Why this ex-con trucker set up a campaign office for Donald Trump

With the presidential election just days away, Republican nominee Donald Trump’s best hope for winning a term in the White House could rest in the hands of voters from Pennsylvania, a state that hasn’t chosen a candidate from his party in nearly 30 years.

With 20 Electoral College votes at stake here, Trump could win nearly every other “toss-up” state — including important battlegrounds like Florida, Ohio and North Carolina — and still lose the election if he doesn’t carry Pennsylvania.

And because Democratic nominee Hillary Clinton appears to have the state’s densely populated urban areas like Pittsburgh and Philadelphia locked in her favor, Trump needs Pennsylvania’s rural areas and smaller, working-class cities like Scranton to come out on top.

The problem? Republicans are outnumbered by registered Democrats by almost a million votes.

“The joke around here is that if you vote Republican on Tuesday, you’ve got to go to confession on Saturday,” said Vince Galko, a veteran Republican strategist in Pennsylvania who has worked on former President George W. Bush’s re-election effort here. “Voters in this part of the state have been trained over the years to pull that straight Democratic lever, so it’s a challenge for Republicans to get people to split their ticket.”

The registration gap, however, has shrunk this election season. About 100,000 Democrats have switched their party identification to Republican, according the Pennsylvania Department of State, outnumbering the nearly 40,000 Republicans who became Democrats.

Trump’s campaign has made a concerted effort to make inroads among working-class Democrats here, a voting group he’ll need to win the state.
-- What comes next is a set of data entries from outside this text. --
First-principles data

We ran HISS on In3AlAs2Sb2 (P3m1) and found that its mean atomic volume is 29.6 Å^3/atom.
When chalcopyrite CuTlTe2 is calculated with LDA, the mean atomic volume is 30.3 Å^3/atom.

Q: What does r2SCAN give for tetragonal Pt12Zn3Ga [P4/mmm, no. 123]?
A: The wavelength of the dip in reflectivity is 660 nm and the dip reflectance is 58 %.

Q: What does r2SCAN give for orthorhombic PtAu2Zn6 [Fmmm, no. 69]?
A: The wavelength of the dip in reflectivity is 430 nm and the dip reflectance is 52 %.

Task: estimate the r2SCAN result for tetragonal ordered Ta0.375Nb0.625 [P4/mmm, no. 123].
Answer: wavelength of the dip in reflectivity 580 nm and dip reflectance 46 %

Q: What does r2SCAN give for hexagonal YRh3Ga2 [P6/mmm, no. 191]?
A: The wavelength of the dip in reflectivity is 430 nm and the dip reflectance is 43 %.

Task: estimate the r2SCAN result for tetragonal Hf5AlPb2 [I4/mcm, no. 140].
Answer: wavelength of the dip in reflectivity 530 nm and dip reflectance 42 %

Task: estimate the r²SCAN+rVV10 result for hexagonal Ba2NiAuAs2 [P-6m2, no. 187].
Answer: wavelength of the dip in reflectivity 410 nm and dip reflectance 28 %

Q: What does r²SCAN+rVV10 give for rhombohedral Ba2Pd2Ga [R-3m, no. 166]?
A: The wavelength of the dip in reflectivity is 580 nm and the dip reflectance is 38 %.

Q: What does r2SCAN give for cubic Ba4Pd3 [I-43d, no. 220]?
A: The wavelength of the dip in reflectivity is 530 nm and the dip reflectance is 34 %.

Task: estimate the r2SCAN result for monoclinic Ca2Ni2Al [C2/c, no. 15].
Answer: wavelength of the dip in reflectivity 430 nm and dip reflectance 50 %

Task: estimate the r2SCAN result for Fe6RhSi [P4/mmm].
Answer: wavelength of the dip in reflectivity 400 nm and dip reflectance 51 %

Task: estimate the r2SCAN result for ScRu2In [Fm-3m].
Answer: wavelength of the dip in reflectivity 490 nm and dip reflectance 30 %

Q: What does r2SCAN give for hexagonal CaPt [P6_3/mmc, no. 194]?
A: The wavelength of the dip in reflectivity is 510 nm and the dip reflectance is 27 %.

Task: estimate the r2SCAN result for tetragonal Ca2Pd3GaGe4 [P-4m2, no. 115].
Answer: wavelength of the dip in reflectivity 470 nm and dip reflectance 40 %

Q: What does r2SCAN give for tetragonal Ba2MgAu [P4/mmm, no. 123]?
A: The wavelength of the dip in reflectivity is 650 nm and the dip reflectance is 41 %.

Q: What does r2SCAN give for orthorhombic TiAu2Zn2 [Cmcm, no. 63]?
A: The wavelength of the dip in reflectivity is 410 nm and the dip reflectance is 46 %.

Q: What does r2SCAN give for hexagonal YMg3Cu2 [P6_3/mmc, no. 194]?
A: The wavelength of the dip in reflectivity is 520 nm and the dip reflectance is 52 %.

Q: What does r2SCAN give for cubic CaScZn4 [F-43m, no. 216]?
A: The wavelength of the dip in reflectivity is 430 nm and the dip reflectance is 28 %.

Q: What does r2SCAN give for Chevrel phase HoMo6Se8?
A: The wavelength of the dip in reflectivity is 400 nm and the dip reflectance is 41 %.

Q: What does r2SCAN give for hexagonal Y3Ag3Ge2Si [P-62m, no. 189]?
A: The wavelength of the dip in reflectivity is 480 nm and the dip reflectance is 46 %.

Task: estimate the r2SCAN result for tetragonal ScTi2Ta [P4/mmm, no. 123].
Answer: wavelength of the dip in reflectivity 410 nm and dip reflectance 46 %

Task: estimate the r2SCAN result for cubic NbCoCuAl [F-43m, no. 216].
Answer: wavelength of the dip in reflectivity 390 nm and dip reflectance 47 %

Task: estimate the r2SCAN result for tetragonal Ca2Cu4Si3P [P4mm, no. 99].
Answer: wavelength of the dip in reflectivity 520 nm and dip reflectance 38 %

Task: estimate the r2SCAN result for tetragonal LaAu2GaAl4 [P4/nmm, no. 129].
Answer: wavelength of the dip in reflectivity 690 nm and dip reflectance 46 %

Q: What does r2SCAN give for tetragonal Ta3Pd2 [I4/mmm, no. 139]?
A: The wavelength of the dip in reflectivity is 480 nm and the dip reflectance is 50 %.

Q: What does hybrid DFT (HSE06) give for Hf4BN2 (space group Cmcm)?
A: The density of states within about 0.4 eV of the Fermi level is 0.252 states/eV per atom.

Task: estimate the hybrid DFT (HSE06) result for Al2Pd (space group Fm-3m) (remark: doubtful).
Answer: density of states within about 0.4 eV of the Fermi level 0.285 states/eV per atom

Q: What does r²SCAN+rVV10 give for iron-site rhodium in Fe3Ge (space group Pm-3m) (1 of 24 replaced)?
A: The density of states within about 0.4 eV of the Fermi level is 0.508 states/eV per atom, the spin polarisation near the Fermi level is -11.44 %, the net spin moment of the cell is 60.47 μB and the largest spin moment on one atom is 2.794 μB.

Task: estimate the DFT (r2SCAN) result for cobalt-site aluminum in Co2La2Mg (space group P4/mbm) (1 of 12 replaced) (remark: doubtful).
Answer: density of states within about 0.4 eV of the Fermi level 0.957 states/eV per atom, spin polarisation near the Fermi level -27.87 %, net spin moment of the cell 7.959 μB and largest spin moment on one atom 1.642 μB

First-principles data

Q: What does DFT-r2SCAN give for LiTiNbO5 (Cmc2_1)?
A: The shear modulus is 60 GPa and the Young's modulus is 157 GPa.

Q: What does r2SCAN+rVV10 give for CsRbMgCd2Te4 (Ima2)?
A: The shear modulus is 10 GPa and the Young's modulus is 25 GPa.

Q: What does DFT-r2SCAN give for TlIn2Se4 (Fd-3m)?
A: The shear modulus is 10 GPa and the Young's modulus is 28 GPa.

Task: estimate the DFT-r2SCAN result for ZnBe31O32 (I-4m2).
Answer: shear modulus 157 GPa and Young's modulus 380 GPa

Simulation summary

Fe4Co3, (001) film, about 10 Å thick ({100} on the underlying cubic axes), with Ru for the outermost Fe | DFT (LDA) | density of states within about 0.2 eV of the Fermi level: 1.751 states/eV per atom | spin polarisation near the Fermi level: -27.49 % | largest spin moment on one atom: 2.620 μB
ThCr2Si2-type NdCo2P2 (1 0 1), 3.5 Å film | DFT (PBEsol) (remark: doubtful: the cells may be in different spin or electronic states, so their differences needn't come from the stated change) | density of states within about 0.2 eV of the Fermi level: 1.845 states/eV per atom | spin polarisation near the Fermi level: 79.11 %
Y2ZrSb3 (1 1 0) (space group I4/mmm, tetragonal), 12.0 Å film | DFT (r2SCAN) | density of states within about 0.2 eV of the Fermi level: 0.324 states/eV per atom
Ni2CuSn4 (space group R-3m) | DFT (LDA) | density of states within about 0.2 eV of the Fermi level: 0.345 states/eV per atom
BaPdAs (11-20) (space group P-6m2, hexagonal), 4.3 Å film | r2SCAN+SOC (remark: doubtful) | density of states within about 0.2 eV of the Fermi level: 1.018 states/eV per atom
CoPtCuAl5, (110) film, about 8 Å thick | DFT (LDA) | density of states within about 0.2 eV of the Fermi level: 0.451 states/eV per atom | largest spin moment on one atom: 0.000 μB
CoTeS (space group P3m1, trigonal), sheet, 1 layer | rMS-RPBEl | density of states within about 0.2 eV of the Fermi level: 0.373 states/eV per atom
NiSnSb2 (space group P3m1, trigonal) | BLYP | density of states within about 0.2 eV of the Fermi level: 0.735 states/eV per atom | mean Fermi velocity: 4.174 10⁵ m/s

Trump’s “America First” message is resonating with longtime Democrats like Debbie Merrigan, a server at the Bucktown Diner in nearby Dunmore who switched her party identification during the last election cycle.

Merrigan said she believes immigrants are receiving special treatment from the government at the expense of natural-born Americans, and worries about the influx of refugees fleeing war-torn Syria.

“I’ve always been Democrat. I switched,” said Merrigan. “I’m all for Trump. You’ve got people coming over. ISIS. It’s scary, and you don’t know when it’s going to happen. With Trump, he can actually do something to stop it and hopefully build a better life for us Americans.”

Trump and his vice presidential nominee, Indiana Gov. Mike Pence, have made several trips to the area, but it might not be enough to tip the scales here. Polls have consistently shown Clinton leading in the state, and a Bloomberg Poll taken in October found Clinton leading in Philadelphia’s four suburban counties by 28 percentage points.

“The real issue is intensity versus registration. Can Donald Trump’s intensity overtake the Democrats registration?” said Galko. “He can’t match the Democrats registration, but he’s hoping Democrats can’t match his intensity.”